Turkey’s central bank will look to the lira exchange rate and financial market stability in deciding how fast to ease monetary policy, but high domestic inflation expectations may temper the pace of cuts over the coming months. a leading Turkish economist told MNI.
“The appetite for dollarisation will be the key factor. The CBRT wants to ease without destabilising financial markets,” Professor Selva Demiralp said. “That means it will be closely monitoring pressure on the exchange rate and watching for any signs that capital is fleeing the lira. Maintaining financial stability will dictate the pace of further easing.”
Dollarisation risks remain due to political uncertainty and weak policy credibility, said Demiralp, Director of the Koc University-TUSIAD Economic Research Forum, with 65% of Turkish households distrustful of current economic policies, and only 15% content. (See MNI BRIEF: Turkish Household Inflation Expectations Decline)
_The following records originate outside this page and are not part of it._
Relaxed structures: R-3m Pt3Te4(0001) on Fm-3m VN(100)

3 cells of Pt3Te4(0001) on 5 of VN(100), with [1-210] along [001]; the film is strained by +2.6% and −1.3% in the plane and −0.5% along its normal. The learned potential PET-MAD placed the film on the substrate, for up to three pairs of terminations. DFT then relaxed up to 6 Å on each side of the interface, with the rest of the substrate held and the rest of the film rigid, and the same atoms of each slab alone.

The interface (30 N, 9 Pt, 12 Te and 30 V atoms), relaxed in r2SCAN+rVV10:
81
Lattice="2.8987 2.8987 0 -8.6962 5.7975 0 0 0 35.84" pbc="T T F"
N -2.894 2.902 6.683
N 0.005 2.902 6.683
N -8.692 5.801 6.683
N -5.793 5.801 6.683
N -2.894 5.801 6.683
V -1.449 1.45 6.932
V 1.45 1.45 6.932
V -4.348 4.349 6.932
V -1.449 4.349 6.932
V -4.348 7.248 6.932
V -2.897 2.895 8.733
V 0.002 2.895 8.733
V -5.795 5.794 8.733
V -2.897 5.794 8.733
V -5.795 8.693 8.733
N -1.445 1.447 8.844
N -4.344 4.346 8.844
N -1.445 4.346 8.844
N -7.243 7.245 8.844
N -4.344 7.245 8.844
N 0 0 10.879
V -1.449 1.449 10.879
V 1.449 1.449 10.879
N -2.899 2.899 10.879
N 0 2.899 10.879
V -4.348 4.348 10.879
V -1.449 4.348 10.879
N -5.798 5.798 10.879
N -2.899 5.798 10.879
V -4.348 7.247 10.879
V -2.834 2.814 12.837
V 0.138 3.013 12.842
V 2.738 2.954 12.829
V -5.778 5.596 12.847
N -4.22 4.342 12.945
N -1.427 4.371 12.919
V -2.872 5.979 12.867
N -7.245 7.201 12.921
N -4.461 7.242 12.882
N -1.374 1.557 12.957
N -5.753 5.798 14.92
N -2.923 5.787 14.922
V -4.32 7.328 14.908
N -5.836 8.655 14.921
V 1.359 1.421 15.022
N -2.783 2.902 14.99
N 0.034 2.957 14.979
V -4.269 4.188 15.037
V -1.375 1.486 15.143
V -1.39 4.435 15.116
V -8.579 5.849 16.845
V -5.789 5.756 16.816
V -2.884 5.925 16.84
V 0.186 2.743 16.995
V -3.016 3.027 17.015
N -4.351 7.256 16.976
N -1.388 1.448 17.106
N -4.35 4.446 17.092
N -1.431 4.389 17.086
N -7.099 7.205 17.088
Te 0.596 2.381 19.832
Te -3.16 3.229 19.876
Te -4.079 7.092 19.948
Pt -0.005 0.085 20.944
Pt -0.986 3.955 21.115
Pt -4.782 4.886 21.11
Pt -6.459 6.544 22.449
Pt -1.617 1.693 22.511
Pt -2.591 5.591 22.59
Te 0.611 2.365 23.693
Te -3.243 3.348 23.73
Te -4.265 7.251 23.728
Te -0.054 0.139 26.378
Te -1.02 4.004 26.378
Te -4.885 4.971 26.378
Pt -1.684 1.766 27.752
Pt -2.65 5.63 27.752
Pt -6.515 6.597 27.752
Te 0.551 2.431 29.142
Te -3.314 3.397 29.142
Te -4.28 7.262 29.142

The strained slab of R-3m Pt3Te4(0001) alone (9 Pt and 12 Te atoms), relaxed in r2SCAN+rVV10:
21
Lattice="2.8987 2.8987 0 -8.6962 5.7975 0 0 0 22.4" pbc="T T F"
Te 0.612 2.343 6.591
Te -3.253 3.31 6.591
Te -4.22 7.175 6.591
Pt -0.062 0.119 7.776
Pt -1.028 3.983 7.776
Pt -4.893 4.95 7.776
Pt -1.699 1.752 9.229
Pt -2.665 5.617 9.229
Pt -6.53 6.583 9.229
Te 0.528 2.432 10.433
Te -3.337 3.398 10.433
Te -4.304 7.263 10.433
Te -0.122 0.196 13.096
Te -1.088 4.061 13.096
Te -4.953 5.027 13.096
Pt -1.753 1.822 14.471
Pt -2.719 5.687 14.471
Pt -6.584 6.653 14.471
Te 0.483 2.488 15.861
Te -3.382 3.454 15.861
Te -4.348 7.319 15.861

The interface (30 N, 9 Pt, 12 Te and 30 V atoms), relaxed in r2SCAN+rVV10:
81
Lattice="2.8987 2.8987 0 -8.6962 5.7975 0 0 0 35.84" pbc="T T F"
N -2.894 2.902 6.711
N 0.005 2.902 6.711
N -8.692 5.801 6.711
N -5.793 5.801 6.711
N -2.894 5.801 6.711
V -1.449 1.45 6.959
V 1.45 1.45 6.959
V -4.348 4.349 6.959
V -1.449 4.349 6.959
V -4.348 7.248 6.959
V -2.897 2.895 8.761
V 0.002 2.895 8.761
V -5.795 5.794 8.761
V -2.897 5.794 8.761
V -5.795 8.693 8.761
N -1.445 1.447 8.872
N -4.344 4.346 8.872
N -1.445 4.346 8.872
N -7.243 7.245 8.872
N -4.344 7.245 8.872
N 0 0 10.907
V -1.449 1.449 10.907
V 1.449 1.449 10.907
N -2.899 2.899 10.907
N 0 2.899 10.907
V -4.348 4.348 10.907
V -1.449 4.348 10.907
N -5.798 5.798 10.907
N -2.899 5.798 10.907
V -4.348 7.247 10.907
V -0.052 0.111 12.869
V -0.145 2.799 12.86
V -2.734 2.857 12.86
V -5.797 5.593 12.862
V -2.9 5.965 12.882
N -7.253 7.225 12.946
N -4.47 7.237 12.927
N -1.521 1.35 12.985
N -4.236 4.325 12.968
N -1.435 4.39 12.952
N -5.772 5.787 14.944
N -2.813 2.909 15.009
N -0.033 2.903 15.011
N 2.852 2.875 14.973
N -2.939 5.76 14.955
V -4.328 7.288 14.973
V 1.377 1.44 15.051
V -4.298 4.175 15.056
V -1.502 1.464 15.168
V -1.385 4.431 15.151
V -5.845 5.741 16.839
V -8.572 5.791 16.872
V -2.927 5.906 16.873
V 0.147 2.691 17.019
V -3.047 3.017 17.039
N -4.383 7.223 17.035
N -1.425 1.405 17.114
N -4.394 4.429 17.119
N -1.465 4.369 17.104
N -7.126 7.189 17.13
Te 0.546 2.358 19.914
Te -3.235 3.246 19.956
Te -4.163 7.096 19.991
Pt -0.069 0.08 21.241
Pt -1.024 3.934 21.327
Pt -4.871 4.893 21.356
Te -1.686 1.695 22.706
Te -2.639 5.555 22.743
Te -6.529 6.543 22.655
Te 0.586 2.351 25.273
Te -3.279 3.318 25.273
Te -4.246 7.183 25.273
Pt -0.088 0.124 26.488
Pt -1.054 3.99 26.488
Pt -4.919 4.956 26.488
Pt -1.723 1.758 27.949
Pt -2.689 5.623 27.949
Pt -6.554 6.589 27.949
Te 0.5 2.433 29.133
Te -3.365 3.4 29.133
Te -4.331 7.264 29.133

The strained slab of R-3m Pt3Te4(0001) alone (9 Pt and 12 Te atoms), relaxed in r2SCAN+rVV10:
21
Lattice="2.8987 2.8987 0 -8.6962 5.7975 0 0 0 22.4" pbc="T T F"
Te 0.573 2.395 6.604
Te -3.292 3.361 6.604
Te -4.258 7.226 6.604
Pt -0.09 0.159 7.982
Pt -1.057 4.024 7.982
Pt -4.922 4.99 7.982
Te -1.722 1.787 9.347
Te -2.688 5.652 9.347
Te -6.553 6.619 9.347
Te 0.538 2.457 11.998
Te -3.327 3.424 11.998
Te -4.293 7.288 11.998
Pt -0.136 0.23 13.212
Pt -1.102 4.095 13.212
Pt -4.967 5.062 13.212
Pt -1.771 1.864 14.674
Pt -2.737 5.729 14.674
Pt -6.602 6.695 14.674
Te 0.452 2.539 15.857
Te -3.413 3.505 15.857
Te -4.379 7.37 15.857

“Even though inflation is declining, purchasing power is eroding and the public continues to bear the brunt of the adjustment. In such an environment, supporting demand through lower rates while promoting lira-isation becomes an uphill battle.”
The CBRT lowered interest rates by 300 basis points last week - a surprise to the majority of analysts, who expected a 250bp cut - to leave the key 1W repo rate at 43%. (See MNI EM CBRT WATCH: CBRT Cuts 300Bp as Underlying Inflation Flat)
The easing cycle is now officially underway, as indicated by the removal from the July decision’s statement of references to the lagged effect of previous moves and using policy tools “decisively regarding [the] tight monetary stance,” Demiralp said. This implies a September cut, with the interest rate corridor moving symmetrically going forward, she said.
The size of the first cut of the cycle appeared to be at odds with the cautious approach to easing telegraphed by Governor Karahan in remarks to investors following the recent increase in the withholding tax, making it “hard to say” whether 300bp will become standard, she said.
STEP SIZE
The CBRT has said the step size will be “reviewed prudently on a meeting-by-meeting basis with a focus on the inflation outlook,” and Demiralp said that a 50bp difference either way “feels like a rounding error rather than a meaningful signal."
The easing process could also be at risk if July’s hikes in regulated prices - which are seen temporarily raising inflation after two months of flat data - have a longer-lasting impact on inflation expectations, Demiralp said.
“Even temporary increases can influence inflation expectations, especially if markets perceive the central bank as being overly dovish. In that case, expectations can become unanchored, which would undermine the disinflation process.”
Overall inflation risks remain broadly balanced, Demiralp said, with inflation - currently at 35.05% according to official figures - likely to end the year slightly above the CBRT’s 29% target, at 32%.
“On one hand, domestic political tensions and global trade frictions pose upside risks. On the other, the cumulative effect of earlier rate hikes is becoming more visible. Particularly after the reversal of the easing cycle post-March 19, real interest rates have reached their highest levels since the 2023 elections—providing an important disinflationary buffer,” she said. (See MNI EM POLICY: CBRT Hopes To Hold Course After Lira Storm)
Only once the CBRT is confident that lira-denominated loans are not being used to purchase foreign currency will it begin to loosen its macroprudential toolkit to support monetary policy easing, she added.
Monthly growth limits for TRY-denominated commercial loans will eventually be increased in line with the easing cycle, Demiralp said, but it is difficult to say when the central bank will feel comfortable enough to do so.
“Financial stability is key. Political risks remain elevated, and the threat of renewed dollarization is real. The central bank will likely move cautiously.”